For the string "substitution", search the entries below and copy every line where it appears.

[Collected data]

##############################

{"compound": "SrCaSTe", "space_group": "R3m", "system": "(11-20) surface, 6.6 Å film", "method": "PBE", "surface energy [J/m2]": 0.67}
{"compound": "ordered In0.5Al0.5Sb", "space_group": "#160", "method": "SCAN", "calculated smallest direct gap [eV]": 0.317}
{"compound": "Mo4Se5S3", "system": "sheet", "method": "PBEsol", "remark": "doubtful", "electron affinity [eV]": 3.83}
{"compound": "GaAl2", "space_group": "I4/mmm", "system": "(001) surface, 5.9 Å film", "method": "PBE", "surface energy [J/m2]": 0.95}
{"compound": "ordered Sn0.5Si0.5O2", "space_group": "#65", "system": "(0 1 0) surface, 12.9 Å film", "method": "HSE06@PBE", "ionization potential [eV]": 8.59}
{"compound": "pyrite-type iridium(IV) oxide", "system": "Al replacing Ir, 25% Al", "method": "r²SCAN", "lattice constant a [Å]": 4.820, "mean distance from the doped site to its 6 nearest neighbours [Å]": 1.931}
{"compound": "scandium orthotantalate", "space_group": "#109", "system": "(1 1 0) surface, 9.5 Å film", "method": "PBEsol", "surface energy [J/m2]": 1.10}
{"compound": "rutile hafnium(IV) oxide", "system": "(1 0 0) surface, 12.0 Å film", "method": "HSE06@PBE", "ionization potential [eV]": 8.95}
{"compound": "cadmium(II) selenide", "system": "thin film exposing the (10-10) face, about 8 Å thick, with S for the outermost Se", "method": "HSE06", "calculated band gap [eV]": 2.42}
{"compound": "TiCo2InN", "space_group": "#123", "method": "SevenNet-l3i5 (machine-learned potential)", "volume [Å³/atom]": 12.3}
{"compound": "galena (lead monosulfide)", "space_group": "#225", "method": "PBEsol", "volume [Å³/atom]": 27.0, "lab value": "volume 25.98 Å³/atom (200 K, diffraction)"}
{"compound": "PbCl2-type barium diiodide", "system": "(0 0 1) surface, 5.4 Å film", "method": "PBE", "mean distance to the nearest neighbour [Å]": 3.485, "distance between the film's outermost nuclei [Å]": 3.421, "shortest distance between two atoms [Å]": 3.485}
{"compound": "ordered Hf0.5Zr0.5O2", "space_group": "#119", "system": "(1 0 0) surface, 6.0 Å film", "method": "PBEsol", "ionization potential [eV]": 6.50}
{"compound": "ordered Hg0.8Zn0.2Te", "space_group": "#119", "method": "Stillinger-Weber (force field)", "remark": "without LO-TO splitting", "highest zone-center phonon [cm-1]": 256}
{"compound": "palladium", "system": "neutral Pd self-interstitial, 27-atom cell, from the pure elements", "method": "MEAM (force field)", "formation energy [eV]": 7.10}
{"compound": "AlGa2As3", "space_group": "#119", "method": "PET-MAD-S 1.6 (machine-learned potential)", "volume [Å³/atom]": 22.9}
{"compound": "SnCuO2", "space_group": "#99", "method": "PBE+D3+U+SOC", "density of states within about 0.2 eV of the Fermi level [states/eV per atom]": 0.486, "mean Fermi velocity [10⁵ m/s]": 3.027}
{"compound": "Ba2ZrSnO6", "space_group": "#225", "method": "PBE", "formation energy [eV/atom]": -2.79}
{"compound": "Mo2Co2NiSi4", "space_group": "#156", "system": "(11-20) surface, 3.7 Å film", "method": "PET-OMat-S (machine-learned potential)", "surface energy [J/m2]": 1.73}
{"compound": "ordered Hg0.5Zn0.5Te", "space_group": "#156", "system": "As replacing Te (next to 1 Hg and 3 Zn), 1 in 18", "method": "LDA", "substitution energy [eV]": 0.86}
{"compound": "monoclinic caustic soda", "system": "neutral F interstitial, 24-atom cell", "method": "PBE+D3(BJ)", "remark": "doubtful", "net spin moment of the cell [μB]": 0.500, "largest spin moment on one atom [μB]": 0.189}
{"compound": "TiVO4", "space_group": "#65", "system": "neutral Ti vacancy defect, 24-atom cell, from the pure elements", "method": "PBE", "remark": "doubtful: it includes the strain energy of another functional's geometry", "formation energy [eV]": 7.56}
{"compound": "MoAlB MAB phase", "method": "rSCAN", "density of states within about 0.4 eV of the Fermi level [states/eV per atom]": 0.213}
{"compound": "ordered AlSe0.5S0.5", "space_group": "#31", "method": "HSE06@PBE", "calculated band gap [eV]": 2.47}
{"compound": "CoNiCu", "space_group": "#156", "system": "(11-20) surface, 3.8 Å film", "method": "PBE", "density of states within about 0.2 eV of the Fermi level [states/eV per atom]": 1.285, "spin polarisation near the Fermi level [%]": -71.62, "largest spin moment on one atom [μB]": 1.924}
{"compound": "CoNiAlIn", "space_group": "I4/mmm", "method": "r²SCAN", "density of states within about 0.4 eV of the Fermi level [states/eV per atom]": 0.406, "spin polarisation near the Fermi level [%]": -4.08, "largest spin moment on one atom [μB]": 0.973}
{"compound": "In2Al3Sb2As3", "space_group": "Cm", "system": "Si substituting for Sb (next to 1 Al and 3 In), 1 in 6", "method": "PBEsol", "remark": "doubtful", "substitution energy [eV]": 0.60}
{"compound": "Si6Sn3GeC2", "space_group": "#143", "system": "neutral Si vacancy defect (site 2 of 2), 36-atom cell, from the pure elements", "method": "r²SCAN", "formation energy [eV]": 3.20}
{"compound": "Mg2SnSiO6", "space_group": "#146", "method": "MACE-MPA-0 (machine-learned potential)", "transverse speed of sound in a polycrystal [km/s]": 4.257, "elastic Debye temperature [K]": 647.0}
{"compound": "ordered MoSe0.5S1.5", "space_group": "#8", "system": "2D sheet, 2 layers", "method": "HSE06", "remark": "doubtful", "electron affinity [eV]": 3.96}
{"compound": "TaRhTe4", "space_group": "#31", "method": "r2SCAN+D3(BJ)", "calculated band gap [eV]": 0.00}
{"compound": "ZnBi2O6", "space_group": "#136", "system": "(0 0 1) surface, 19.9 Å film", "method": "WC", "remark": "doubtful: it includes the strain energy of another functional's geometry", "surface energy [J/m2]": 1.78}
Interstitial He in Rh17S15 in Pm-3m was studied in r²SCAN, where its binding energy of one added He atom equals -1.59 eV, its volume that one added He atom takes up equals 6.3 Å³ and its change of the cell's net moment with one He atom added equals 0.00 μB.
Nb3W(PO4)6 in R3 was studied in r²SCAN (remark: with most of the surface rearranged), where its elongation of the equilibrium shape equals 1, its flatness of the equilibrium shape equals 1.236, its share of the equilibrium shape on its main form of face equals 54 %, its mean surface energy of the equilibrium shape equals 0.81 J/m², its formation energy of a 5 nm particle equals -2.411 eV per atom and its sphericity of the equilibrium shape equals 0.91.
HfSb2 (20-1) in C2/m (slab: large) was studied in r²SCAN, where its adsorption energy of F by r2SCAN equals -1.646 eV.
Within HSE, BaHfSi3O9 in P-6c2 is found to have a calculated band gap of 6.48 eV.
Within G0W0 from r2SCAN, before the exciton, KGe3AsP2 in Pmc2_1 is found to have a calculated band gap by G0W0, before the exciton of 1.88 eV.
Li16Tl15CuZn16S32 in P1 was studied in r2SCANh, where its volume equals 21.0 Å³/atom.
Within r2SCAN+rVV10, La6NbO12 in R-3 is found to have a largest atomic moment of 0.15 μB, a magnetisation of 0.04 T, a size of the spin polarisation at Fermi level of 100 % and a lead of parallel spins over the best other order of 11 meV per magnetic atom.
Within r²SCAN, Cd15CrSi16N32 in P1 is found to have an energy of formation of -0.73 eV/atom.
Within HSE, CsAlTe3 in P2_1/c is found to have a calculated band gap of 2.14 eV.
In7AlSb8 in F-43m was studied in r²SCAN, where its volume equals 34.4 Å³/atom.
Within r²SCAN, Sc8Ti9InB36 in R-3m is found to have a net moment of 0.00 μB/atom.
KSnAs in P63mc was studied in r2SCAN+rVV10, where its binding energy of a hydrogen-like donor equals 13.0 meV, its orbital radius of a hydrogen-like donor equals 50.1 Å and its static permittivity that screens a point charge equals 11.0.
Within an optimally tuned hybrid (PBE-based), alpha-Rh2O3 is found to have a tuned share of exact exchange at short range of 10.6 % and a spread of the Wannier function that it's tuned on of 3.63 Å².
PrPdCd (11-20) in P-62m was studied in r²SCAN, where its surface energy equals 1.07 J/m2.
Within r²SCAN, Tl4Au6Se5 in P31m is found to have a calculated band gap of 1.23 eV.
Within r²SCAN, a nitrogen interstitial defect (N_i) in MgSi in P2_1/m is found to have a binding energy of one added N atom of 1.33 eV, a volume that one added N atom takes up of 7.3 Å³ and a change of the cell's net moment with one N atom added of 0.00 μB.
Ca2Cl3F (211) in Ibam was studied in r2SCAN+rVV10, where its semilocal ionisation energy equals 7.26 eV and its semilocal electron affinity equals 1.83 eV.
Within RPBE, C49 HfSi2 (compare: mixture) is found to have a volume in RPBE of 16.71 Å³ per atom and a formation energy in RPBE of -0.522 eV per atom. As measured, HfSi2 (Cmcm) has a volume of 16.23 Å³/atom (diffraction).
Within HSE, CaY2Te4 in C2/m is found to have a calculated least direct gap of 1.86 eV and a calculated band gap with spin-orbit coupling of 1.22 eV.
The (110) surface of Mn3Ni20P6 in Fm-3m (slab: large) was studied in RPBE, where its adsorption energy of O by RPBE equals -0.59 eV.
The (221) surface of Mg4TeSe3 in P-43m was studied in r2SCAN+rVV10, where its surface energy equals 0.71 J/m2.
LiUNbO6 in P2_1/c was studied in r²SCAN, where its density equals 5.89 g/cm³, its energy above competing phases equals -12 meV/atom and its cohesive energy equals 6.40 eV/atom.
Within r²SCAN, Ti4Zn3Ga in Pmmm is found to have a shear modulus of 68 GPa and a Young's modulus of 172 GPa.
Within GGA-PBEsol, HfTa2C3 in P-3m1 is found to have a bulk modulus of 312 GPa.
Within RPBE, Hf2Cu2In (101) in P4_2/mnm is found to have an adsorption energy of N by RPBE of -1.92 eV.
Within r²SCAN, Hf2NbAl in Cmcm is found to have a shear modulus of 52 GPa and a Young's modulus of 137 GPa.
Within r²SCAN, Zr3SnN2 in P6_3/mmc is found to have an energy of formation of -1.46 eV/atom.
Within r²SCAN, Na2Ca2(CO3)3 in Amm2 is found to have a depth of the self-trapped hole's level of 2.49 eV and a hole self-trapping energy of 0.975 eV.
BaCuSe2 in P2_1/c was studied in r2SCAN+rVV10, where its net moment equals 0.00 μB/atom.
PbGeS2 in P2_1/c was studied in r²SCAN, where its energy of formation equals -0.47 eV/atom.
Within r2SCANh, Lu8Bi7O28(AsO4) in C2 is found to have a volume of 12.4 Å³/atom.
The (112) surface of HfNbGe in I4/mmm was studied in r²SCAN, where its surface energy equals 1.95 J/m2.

##############################

**RESPONSE:**
{"compound": "ordered Hg0.5Zn0.5Te", "space_group": "#156", "system": "As replacing Te (next to 1 Hg and 3 Zn), 1 in 18", "method": "LDA", "substitution energy [eV]": 0.86}
{"compound": "In2Al3Sb2As3", "space_group": "Cm", "system": "Si substituting for Sb (next to 1 Al and 3 In), 1 in 6", "method": "PBEsol", "remark": "doubtful", "substitution energy [eV]": 0.60}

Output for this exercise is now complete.